Inanna Arthen has been an SEF member since 2015. She identified as a Pagan in 1974 and worked with several Pagan organizations in the 1980s and 1990s, including the EarthSpirit Community, Covenant of the Goddess and Church of All Worlds. In 1998, she earned an M.Div degree from Harvard Divinity School, with concentrations in pastoral counseling, small church management and Paganism–her master’s thesis dealt with the legal and practical matters that would be involved in establishing a Pagan church in Massachusetts. She worked as a residential counselor and team leader in a battered women’s shelter for ten years, until she left in 2006 to start a small publishing company, By Light Unseen Media.

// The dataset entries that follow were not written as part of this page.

[-6.292, 5.452, -5.428], [-7.863, 2.724, -5.447], [-3.145, 5.448, -5.435], [-4.721, 2.724, -5.446], [-0.001, -0.009, -5.416], [-1.576, 2.728, -5.416], [-11.005, 4.542, -4.746], [-12.582, 1.815, -4.753], [-7.864, 4.539, -4.761], [-9.431, 1.816, -4.757], [-4.719, 4.539, -4.761], [-6.292, 1.82, -4.758], [-1.578, 4.542, -4.746], [-3.152, 1.816, -4.757], [-11.009, 4.54, -2.798], [-12.582, 1.816, -2.798], [-7.864, 4.54, -2.798], [-9.436, 1.816, -2.798], [-4.718, 4.54, -2.798], [-6.291, 1.816, -2.798], [-1.573, 4.54, -2.798], [-3.145, 1.816, -2.798], [-9.436, 0.0, -2.226], [-11.009, 2.724, -2.226], [-6.291, 5.448, -2.226], [-7.864, 2.724, -2.226], [-3.145, 5.448, -2.226], [-4.718, 2.724, -2.226], [0.0, 0.0, -2.226], [-1.573, 2.724, -2.226], [-9.436, 0.0, -0.334], [-11.009, 2.724, -0.334], [-6.291, 5.448, -0.334], [-7.864, 2.724, -0.334], [-3.145, 5.448, -0.334], [-4.718, 2.724, -0.334], [0.0, 0.0, -0.334], [-1.573, 2.724, -0.334], [-11.009, 4.54, 0.334], [-12.582, 1.816, 0.334], [-7.864, 4.54, 0.334], [-9.436, 1.816, 0.334], [-4.718, 4.54, 0.334], [-6.291, 1.816, 0.334], [-1.573, 4.54, 0.334], [-3.145, 1.816, 0.334], [-11.009, 4.54, 2.3], [-12.582, 1.816, 2.3], [-7.864, 4.54, 2.3], [-9.436, 1.816, 2.3], [-4.718, 4.54, 2.3], [-6.291, 1.816, 2.3], [-1.573, 4.54, 2.3], [-3.145, 1.816, 2.3], [-9.436, 0.0, 2.872], [-11.009, 2.724, 2.872], [-6.291, 5.448, 2.872], [-7.864, 2.724, 2.872], [-3.145, 5.448, 2.872], [-4.718, 2.724, 2.872], [0.0, 0.0, 2.872], [-1.573, 2.724, 2.872], [-9.432, 0.005, 4.774], [-11.006, 2.722, 4.767], [-6.292, 5.454, 4.774], [-7.863, 2.727, 4.779], [-3.156, 5.45, 4.772], [-4.722, 2.725, 4.769], [0.003, 0.002, 4.77], [-1.577, 2.713, 4.763], [-11.002, 4.536, 5.415], [-12.58, 1.823, 5.42], [-7.859, 4.546, 5.435], [-9.436, 1.821, 5.435], [-4.728, 4.535, 5.433], [-6.287, 1.82, 5.439], [-1.578, 4.532, 5.392], [-3.154, 1.821, 5.431], [-11.012, 2.734, 7.982], [-4.724, 2.727, 8.018], [-1.578, 4.519, 7.342], [-4.728, 4.531, 7.409], [-11.002, 4.533, 7.383], [-6.283, 1.825, 7.416], [-9.439, 1.826, 7.421], [-7.856, 4.552, 7.411], [-12.576, 1.824, 7.395], [-3.154, 1.82, 7.411], [-12.597, 5.433, 7.875], [-1.574, 2.726, 7.953], [-3.134, 5.431, 7.901], [-6.283, 5.466, 7.986], [-7.852, 2.734, 7.967], [-9.439, -0.001, 7.952], [-12.631, 1.713, 10.506], [-12.646, 5.4, 9.738], [-3.094, 5.397, 9.779], [-6.258, 5.489, 9.89], [-7.84, 2.746, 9.865], [-3.117, 1.728, 10.507], [-1.574, 2.702, 9.881], [-9.463, -0.016, 9.855], [-7.816, 4.544, 10.589], [-1.569, 4.505, 10.593], [-4.709, 2.732, 9.976], [-4.691, 4.605, 10.557], [-6.294, 1.815, 10.77], [-11.038, 2.751, 9.942], [-11.08, 4.619, 10.566], [-9.381, 1.811, 10.817], [0.919, 3.007, 13.064], [-7.864, 5.68, 12.74], [-4.211, 2.924, 13.012], [0.409, 5.774, 12.629], [-3.522, 5.715, 12.619], [-6.65, 2.847, 13.216], [-1.626, 2.705, 13.64], [-9.232, 2.908, 13.381], [-5.73, 5.617, 14.038], [-1.572, 5.474, 14.217], [-10.009, 5.653, 14.07], [0.491, 4.265, 15.285], [-3.661, 4.227, 15.225], [-7.858, 4.288, 15.253], [-7.873, 1.51, 15.295], [0.471, 1.506, 15.324], [-3.651, 1.466, 15.286], [-9.97, 2.896, 16.25], [-1.602, 2.864, 16.388], [-5.767, 2.88, 16.191], [-9.993, 5.508, 16.794], [-1.584, 5.486, 16.898], [-5.746, 5.492, 16.763], [0.528, 6.51, 18.053], [-3.704, 6.502, 18.033], [-7.861, 6.501, 17.971], [0.532, 3.758, 18.021], [-3.71, 3.754, 18.002], [-7.864, 3.766, 17.961], [-9.94, 2.027, 19.2], [-1.595, 2.025, 19.228], [-5.796, 2.03, 19.201], [-9.945, 4.627, 19.615], [-1.59, 4.626, 19.639], [-5.79, 4.628, 19.617], [0.519, 5.967, 20.713], [-3.692, 5.982, 20.72], [-7.87, 5.987, 20.707], [0.512, 3.245, 20.847], [-3.686, 3.26, 20.847], [-7.866, 3.259, 20.829], [-9.965, 1.906, 21.909], [-1.597, 1.903, 21.929], [-5.768, 1.906, 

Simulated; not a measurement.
{"property": "XPS core-level shifts at a defect", "host": "monoclinic HfO₂", "formula": "HfO2", "space_group": "P2_1/c", "defect": "F on a site of O next to a vacancy of O", "symbol": "F_O–v_O(-1)", "charge": -1, "series": ["Core-level shifts of F in monoclinic HfO₂", "Core-level shifts of the host's atoms around a guest on a site of O next to a vacancy of O in monoclinic HfO₂"], "method": "Every value is calculated by DFT, and not measured, in the plane-wave PAW program VASP 6.6.1. The cell has 144 sites, on a lattice from r²SCAN in our DFT code, with one mean-value k-point, a cutoff of 410 eV and the PAW files F, Hf_sv_GW and O. The start is the lowest state of this charge in an earlier search of many sites, shapes and spins, in r²SCAN and HSE06. Its relaxation is in the meta-GGA r²SCAN, as a closed shell. That state's bonds, charges and core levels are used to choose at most three atoms, within 5.5 Å of the defect. On that structure, r²SCAN, the screened hybrid HSE06 and the GGA PBEsol give each one's binding energy as the difference of two total energies (ΔSCF), without and with a whole core hole. Its electron leaves the cell, the valence electrons relax, and the atoms and the other core electrons are held. The hole has no spin, and there is no spin–orbit coupling. Such an energy holds a constant of the PAW file, so only its shift is given, from a reference in the same supercell. Our own code aligns each cell with the perfect one by its far atoms' core levels, and takes out the potential of a charged defect's images, as Kumagai and Oba's point charges (Phys. Rev. B 89, 195205) in the crystal's calculated static permittivity. Bader charges are from critic2. The warm-ups start from neutral atoms' density, which in a charged cell draws a harmless warning from VASP's mixer (BRMIX).", "definitions": "A positive shift is to a higher binding energy. It's that between two peaks of one sample, with one Fermi level, in the limit of few defects. A defect that moves the Fermi level also moves all the peaks together, which isn't counted. A charged defect's own potential is counted, with no screening by free carriers or by a nearby defect of the other sign. The initial-state part is from the Kohn–Sham core level in the ground state, and the screening part is the rest, which is negative where the electrons screen the hole better than at the reference. The final state is the one that an SCF with a closed shell reached, and there are no satellites, widths or intensities. Few atoms lie beside a dilute defect, so a shift doesn't show that its peak could be seen. A small v is a vacancy.", "lab_check": "This method missed its lab check, whose mark was a mean miss of 25%. On 36 shifts of a host's atom with one or two known bonds changed, r²SCAN's mean miss was 0.63 eV, or 56% of the measured shifts' mean size (59% in HSE06 and 52% in PBEsol). Of the 34 that were measured at 0.3 eV or more, it gave 33 the right sign and 1 almost no shift, but it gave the smaller shift of Si–H in silicon the wrong sign. All are lines of O, C, Si, Ge or As, so no metal's line was checked, and none was measured at a lone defect in a bulk crystal. They are of the same bond at a surface, at an interface or in a film, where its strain, screening and charge differ. Our shift was too large in 13 of the 14 where our defect was charged (mostly O–H), and too small in 15 of the 22 where it was neutral. On 6 shifts between two forms of a guest, mostly in heavily doped or implanted samples, r²SCAN's mean miss was 2.55 eV (89%), with every sign right. Most of that miss is from two shifts in SiO₂ between forms of opposite charge, which it made about 2.5 times too large.", "known_error": "In our tests in r²SCAN, a cell about twice as large moved 35 shifts at 16 charged defects by a mean 0.02 eV (1.5% of their mean size) and at most 0.08, and 12 shifts at 6 neutral ones by a mean 0.04 eV (6%) and at most 0.15, at a deep defect in silicon. A cutoff of 600 eV with harder PAW files for the light elements moved 20 shifts by a mean 0.01 eV (0.7%). Like atoms' core levels in the perfect cells differ by up to 0.04 eV, and mostly by under 0.01, so a shift of under 0.1 eV means little. Searching 61 defects again, with three times the random moves, found a lower state at 7 of their 183 stable charges (4%).", "notes": ["In our tests on a few gas molecules, this PAW file for Hf, with its frozen core, made Hf 4f shifts from the HfO₂ molecule's line about 0.3 eV (19%) larger than all-electron ΔSCF's in PySCF."], "lines": [{"line": "F 1s", "atom": "F1", "which": "the defect's own F", "neighbours_in_r²SCAN": "3 Hf at 2.11 to 2.25 Å and 4 O at 2.52 to 2.73 Å", "Bader_charge_in_r²SCAN_e": -0.8, "against": "the line of F_O(+1) in the same crystal", "shift_eV": {"r²SCAN": -0.77, "HSE06": -0.85, "PBEsol": -0.68}, "agreement_between_methods": "The three methods agree on the sign. They span 0.17 eV, or 22% of their mean size.", "parts_in_r²SCAN_eV": {"initial_state": -0.62, "screening": -0.15}, "alignment_and_images_included_in_r²SCAN_eV": -0.41, "reference_sites_in_r²SCAN": [{"neighbours": "3 Hf at 2.15 to 2.28 Å and 6 O at 2.48 to 2.77 Å", "Bader_charge_e": -0.79}]}, {"line": "Hf 4f", "atom": "Hf2", "which": "the Hf whose bonds the defect changes most, or one of several such, which is on or near a site of its own, 1.9 Å from the nearest part of the defect", "neighbours_in_r²SCAN": "5 O at 2.07 to 2.25 Å and 1 F at 2.22 Å", "Bader_charge_in_r²SCAN_e": 1.72, "against": "the line of Hf in the perfect crystal", "shift_eV": {"r²SCAN": -2.18, "HSE06": -2.39, "PBEsol": -1.83}, "agreement_between_methods": "The three methods agree on the sign. They span 0.56 eV, or 26% of their mean size.", "parts_in_r²SCAN_eV": {"initial_state": -1.2, "screening": -0.98}, "alignment_and_images_included_in_r²SCAN_eV": -0.22, "reference_sites_in_r²SCAN": [{"neighbours": "7 O at 2.04 to 2.25 Å", "Bader_charge_e": 2.65}]}, {"line": "O 1s", "atom": "O17", "which": "of the O at and around the defect, the one with the largest initial-state shift, which is on or near a site of its own, 3.5 Å from the nearest part of the defect", "neighbours_in_r²SCAN": "3 Hf at 2.04 to 2.13 Å", "Bader_charge_in_r²SCAN_e": -1.3, "against": "the line of O on the same kind of site in the perfect crystal", "shift_eV": {"r²SCAN": -0.53, "HSE06": -0.56, "PBEsol": -0.48}, "shift_from_the_mean_line_of_all_its_sites_eV": {"r²SCAN": -0.78, "HSE06": -0.82, "PBEsol": -0.72}, "agreement_between_methods": "The three methods agree on the sign. They span 0.08 eV, or 15% of their mean size.", "parts_in_r²SCAN_eV": {"initial_state": -0.41, "screening": -0.12}, "alignment_and_images_included_in_r²SCAN_eV": -0.2, "reference_sites_in_r²SCAN": [{"share": 0.5, "neighbours": "4 Hf at 2.14 to 2.25 Å", "Bader_charge_e": -1.35, "shift_from_the_mean_eV": 0.24}, {"is_this_atom's": true, "share": 0.5, "neighbours": "3 Hf at 2.04 to 2.14 Å", "Bader_charge_e": -1.29, "shift_from_the_mean_eV": -0.24}]}], "structure_in_r²SCAN": {"shape": "One F lies on a 3-fold site of O, with 3 Hf at 2.11 to 2.25 Å and 4 O at 2.52 to 2.73 Å. A 4-fold site of O is empty, 3.39 Å from the F. The empty site of O is of kind 1 of 2, which has 4 Hf at 2.14 to 2.25 Å in the perfect crystal. The site of O that holds F is of kind 2 of 2, which has 3 Hf at 2.04 to 2.14 Å in the perfect crystal.", "largest_force_eV_per_Å": 0.04, "triplet_above_the_closed_shell_at_this_structure_and_k_point_eV": 0.33, "nearest_and_most_shifted_atoms": {"columns": "atom, x, y and z (Å from the defect's middle), Bader charge (e), and initial-state shift (eV; F 1s, Hf 4f and O 1s) from its own site in the perfect crystal, or for one of the defect's own atoms from its reference", "rows": ["F1 1.448 0.155 -0.870 -0.80 -0.62", "Hf2 -0.043 -1.216 0.042 +1.72 -1.20", "Hf3 -1.978 1.237 -0.458 +2.14 -0.81", "Hf4 3.138 1.380 -0.541 +2.64 +0.09", "Hf5 -0.315 0.899 2.393 +2.25 -0.94", "Hf6 -2.526 -1.688 2.078 +2.28 -0.60", "Hf7 0.530 0.924 -2.778 +2.65 +0.11", "O8 2.286 1.957 -2.419 -1.30 -0.05", "O9 0.841 -0.678 1.839 -1.30 -0.13", "O10 -0.946 -0.231 -1.741 -1.36 -0.03", "O11 -1.878 -0.200 3.422 -1.37 -0.17", "O12 -0.988 2.437 1.112 -1.36 -0.19", "O13 1.730 -0.601 -3.425 -1.30 -0.12", "O14 1.839 -2.334 0.184 -1.29 -0.39", "O15 -0.957 -2.869 1.101 -1.36 -0.18", "O16 4.107 -0.211 -1.752 -1.36 -0.08", "O17 -3.266 2.795 0.194 -1.30 -0.41", "O18 -0.563 -2.758 -1.519 -1.35 -0.35", "Hf19 -2.540 3.469 2.079 +2.62 -0.39"]}, "references": {"F_O(+1)": "One F lies on a 3-fold site of O, with 3 Hf at 2.15 to 2.28 Å and 6 O at 2.48 to 2.77 Å. The site of O that holds F is of kind 2 of 2, which has 3 Hf at 2.04 to 2.14 Å in the perfect crystal."}, "primitive_cell_Å": ["5.1136 0.0000 -0.0068", "0.0000 5.1816 0.0000", "-0.8647 0.0000 5.2237"], "supercell_matrix": [[-1, 2, -1], [1, 2, 1], [2, -1, -1]], "nearest_image_Å": 12.4}, "run_times": ["r²SCAN relaxation in VASP, with core levels and a triplet's single point (143 atoms): 874 s on 16 vCPUs (Intel Xeon).", "r²SCAN relaxation of the perfect cell in VASP, with core levels and Bader charges (144 atoms): 341 s on 16 vCPUs (AMD EPYC).", "r²SCAN relaxation in VASP, with core levels, a triplet's single point and Bader charges (144 atoms): 707 s on 16 vCPUs (AMD EPYC).", "r²SCAN single point in VASP, and its Bader charges in critic2, 3 runs (143 to 144 atoms): 243 to 326 s each on 16 vCPUs (AMD EPYC, Intel Xeon).", "r²SCAN single points without a core hole and with each, in VASP, from a semilocal warm-up, 4 runs (143 to 144 atoms): 580 to 1,748 s each on 16 vCPUs (AMD EPYC).", "r²SCAN single point without a core hole, in VASP, from a semilocal warm-up (144 atoms): 222 s on 16 vCPUs (AMD EPYC).", "HSE06 single point without a core hole, in VASP, from a semilocal warm-up, 3 runs (143 to 144 atoms): 1,096 to 1,950 s each on 16 vCPUs (AMD EPYC, Intel Xeon).", "HSE06 single point with a core hole, in VASP, from a semilocal warm-up, 7 runs (143 to 144 atoms): 1,254 to 2,150 s each on 16 vCPUs (AMD EPYC, Intel Xeon).", "PBEsol single points without a core hole and with each, in VASP, from a semilocal warm-up, 4 runs (143 to 144 atoms): 345 to 576 s each on 16 vCPUs (AMD EPYC).", "PBEsol single point without a core hole, in VASP, from a semilocal warm-up (144 atoms): 222 s on 16 vCPUs (AMD EPYC)."]}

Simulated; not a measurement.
{"material": "Ti₃SiC₂ on InP(001)", "family": "semiconductors under one contact", "design": {"semiconductor": "InP", "face": "(001)", "contact": "Ti3SiC2"}, "name": "Ti₃SiC₂ on InP(001)", "semiconductor": "InP", "semiconductor_face": "(001)", "contact": "Ti3SiC2", "contact_structure": "MAX phase", "contact_space_group": "P6_3/mmc", "spin": "none, so any magnetic order is left out", "terminating_element": null, "segregated_element": null, "method": "Periodic cells of alternating semiconductor and contact, each with two interfaces and its own orientation of the contact, which takes the strain. The learned potential PET-MAD chose each cell's endings and arrangement. Our DFT code then relaxed all but the semiconductor's middle in r²SCAN (PAW, 480 eV). A barrier joins r²SCAN's Fermi level to the bulk's HSE06 band edges through the electrostatic potential in that middle, with spin–orbit coupling in the valence edge. It and the interface energy are means of the cell's two interfaces. The interface energy is against the bulk semiconductor and the strained contact, whose strain energy is the learned potential's, at the chemical potentials given, which are in the middle of any range that is left free, and against the pure element for any added atoms. That with no reservoir has each cell at the potentials that favour it least, of those that the two crystals allow. A relaxation has settled once its forces are under 0.12 eV/Å and the next step promises under 0.03 eV, or once they are under 0.35 eV/Å and two steps have gained under 0.03 eV.", "check_against_measurements": {"summary": "The calculated electron barriers were compared with 84 published values, for cleanly laid metals and a few silicides on 16 semiconductors, and their difference between two semiconductors under one contact was 0.42 eV off (root mean square), or 0.38 eV without two partly finished cases. Diamond, SiC, GaN and ZnO were then set aside, as their barriers had been 0.6 to 1.2 eV off in separate checks of changing the contact, and on the other eleven it was 0.30 eV off, against 0.58 eV for predicting none, with barriers that were 0.16 eV too low on average, and nearly 0.4 eV on ZnS, ZnTe and CdTe. The difference between two contacts on one III–V crystal was worse than predicting none, and so was that between two nitrides or other such compounds on Si or Ge. On Ge, counting a later comparison, six of the seven contacts that were calculated under 0.35 eV measure 0.49 to 0.60. The ordered alloys, InAs, GaSb, AlSb, AlP, BP, BAs, BeTe, CdSe, the polar faces of CdS, compound contacts on any of these but Si and Ge, hole barriers, interface energies and the effect of changing the face are unchecked.", "properties": {"electron barrier": {"bar": "missed, with an error in a change of 0.42 eV, against a bar of 0.40 and 1.50 for predicting no change, once two partly finished cases are counted", "least_change_taken_as_resolved": "0.45 eV"}}, "failed": {"a barrier's change between two contacts on one III–V crystal": "an error in a change of 0.22 eV, against a bar of 0.40 and 0.17 for predicting no change", "a barrier's change between two nitrides or other such compounds on Si or Ge": "an error in a change of 0.36 eV, against a bar of 0.40 and 0.26 for predicting no change"}}, "notes": ["every interface is clean and at 0 K; the search lets the outer 3 to 4 Å of each crystal mix, which for a reactive metal can take up most or all of the contact, as that may be only 11 Å thick", "the search is short and can miss the lowest arrangement, and the barriers have no image lowering or band bending", "the k-mesh is shifted to leave out the zone's centre, so states at a band's very edge aren't sampled; a negative barrier means that the Fermi level lies in the band, and its size is rough", "VASP supplied the band edges' small steps from the k-mesh to the true extrema, and the spin–orbit shift"], "caution": "Some of these results are doubtful; see the notes after them.", "electron_barrier_eV": 0.15, "hole_barrier_eV": 1.19, "hse06_band_gap_eV": 1.34, "interface_energy_J_per_m2": -0.63, "interface_energy_with_no_reservoir_J_per_m2": 1.64, "values_are": "means over the cells", "cells_without_a_result": 0, "barrier_standard_error_eV": 0.14, "barrier_standard_error_is": "from the 0.14 eV by which such a contact's cells usually scatter", "chemical_potentials_against_the_elements_eV": {"In": -0.38, "P": -0.38, "Ti": -0.65, "Si": -1.95, "C": -0.97}, "cells": [{"contact_face": "(0001)", "contact_strains_percent": [5.3, -6.2], "area_angstrom2": 104.6, "formula": "C78In48P56Si26Ti118", "electron_barrier_eV": 0.15, "hole_barrier_eV": 1.19, "interface_energy_J_per_m2": -0.63, "k_mesh": [4, 2, 1], "largest_force_eV_per_angstrom": 0.114, "relaxation_settled": true, "thickest_mixed_layer_angstrom": 0.7, "contact_atoms": 222, "contact_atoms_over_3.6_angstrom_from_the_semiconductors": 170, "structure_from_the_learned_potential": {"lattice_angstrom": [[-8.349, 0.0, 0.0], [-4.174, -12.523, 0.0], [2.681, 6.234, 50.088]], "species": ["Ti", "Ti", "Ti", "Ti", "Ti", "Ti", "Ti", "Ti", "Ti", "Ti", "Ti", "Ti", "Ti", "C", "C", "C", "C", "C", "C", "C", "C", "C", "C", "C", "C", "C", "Ti", "Ti", "Ti", "Ti", "Ti", "Ti", "Ti", "Ti", "Ti", "Ti", "Ti", "Ti", "Ti", "P", "P", "P", "P", "P", "P", "P", "In", "Ti", "In", "In", "In", "In", "In", "P", "P", "P", "P", "P", "P", "In", "In", "In", "In", "In", "In", "P", "P", "P", "P", "P", "P", "In", "In", "In", "In", "In", "In", "P", "P", "P", "P", "P", "P", "In", "In", "In", "In", "In", "In", "P", "P", "P", "P", "P", "P", "In", "In", "In", "In", "In", "In", "P", "P", "P", "P", "P", "P", "In", "In", "In", "In", "In", "In", "P", "P", "P", "P",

Inanna has served as the part-time, openly Pagan minister of the Unitarian Universalist Church of Winchendon since 2013. Identifying as genderqueer and genderfluid, she completely re-wrote the UUA Welcoming Congregations curriculum and ran the training sessions for UUCW, which was recognized as a Welcoming Congregation by the UUA in 2017. She is a member of the Unitarian Universalist Ministers Association (UUMA) and the part time administrator for the Unitarian Universalist Society for Community Ministry (UUSCM).

Inanna lives on Lake Monomonac in Winchendon, MA with five rescued cats.